We’re not sure where we will head from there since we got an email saying that the next track we had reservations to hike, the Kepler Track, is closed due to avalanches. Maybe out to Doubtful Sound, or the Hump Ridge Track, or as far on the Kepler as we can get. So many possibilities!
The problem with buses is that they only go where all the people go. So, if you’re looking to say travel along the Southern Scenic route of New Zealand… total population circa 1,000. You’re out of luck.
I don’t fully endorse hitch-hiking, but as an environmentally friendly way to travel places that don’t have public bus service, it has its perks (If you’re with a strong man who will protect you from getting kidnapped and murdered of course… or if you can just run faster than whoever you’re travelling with).
So thumbs it was. We stuck ours out on the outskirts of Balclutha and got a ride within 15 minutes to Surat Bay, where we camped overnight at this awesome little campground. I was admiring some fine-looking home-made veggie burgers being cooked by a nice Irish lass and we got to talking. Turns out her and her fiance had a campervan and were travelling along the Southern Scenic route as well. They had some spare seats. We had some spare wine. It all worked out.
Travelling with them was like being in a coach bus that stopped at all of the sites we wanted to see anyway. Those stops mostly included beautiful sea-side vistas and short hikes to waterfalls. (Pictures to follow at some point). We all decided to camp at Curio Bay, another gorgeous sea-side campground that we shared with a few aggressive sea lions. So agressive that after dinner we were all trapped in the campervan. (Video to follow). Then this morning they drove us to Invercargill where we are treating ourselves with a night in a hostel. Woo hoo!

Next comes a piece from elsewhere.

DFT results

Compound, Symmetry, System, experiment, Theory, Result
CuZn3Hg2Mg2S8, Pm, -, -, PET-OMAD-S (machine-learned potential), arithmetic mean of the Voigt and Reuss shear moduli 20.93 GPa; Young's modulus (Voigt–Reuss–Hill average) 56.70 GPa; ν_H 0.355; isotropic aggregate V_P 4.424 km/s; polycrystalline shear wave velocity 2.099 km/s; elastic Debye temperature θ_D 254.4 K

Best part is that we convinced them to go down to Stewart Island, so they’ll be dropping us off at the ferry tomorrow morning. Sweet. Can you call it hitch-hiking when you end up getting door to door service to all of the best sights along your route?
So, tomorrow us and the irishmen will take a ferry ride across the tumultuos sound to Halfmoon Bay where we will spend three days tramping through native bush and searching for kiwi birds. So far South Island = Fabulous.
Two days into our south island holiday and things are going grandly. Yesterday we went on a wildlife tour and got up close and personal with fur seals, sea lions, albatrosses, and penguins. Penguins were not afraid of us at all. I can now assert that it may in fact be plausible to pick on of the cute little guys up, but they are bigger than you think. And way noisier.
Pictures once we get on a computer that doesn’t cost us $2/ 15 min.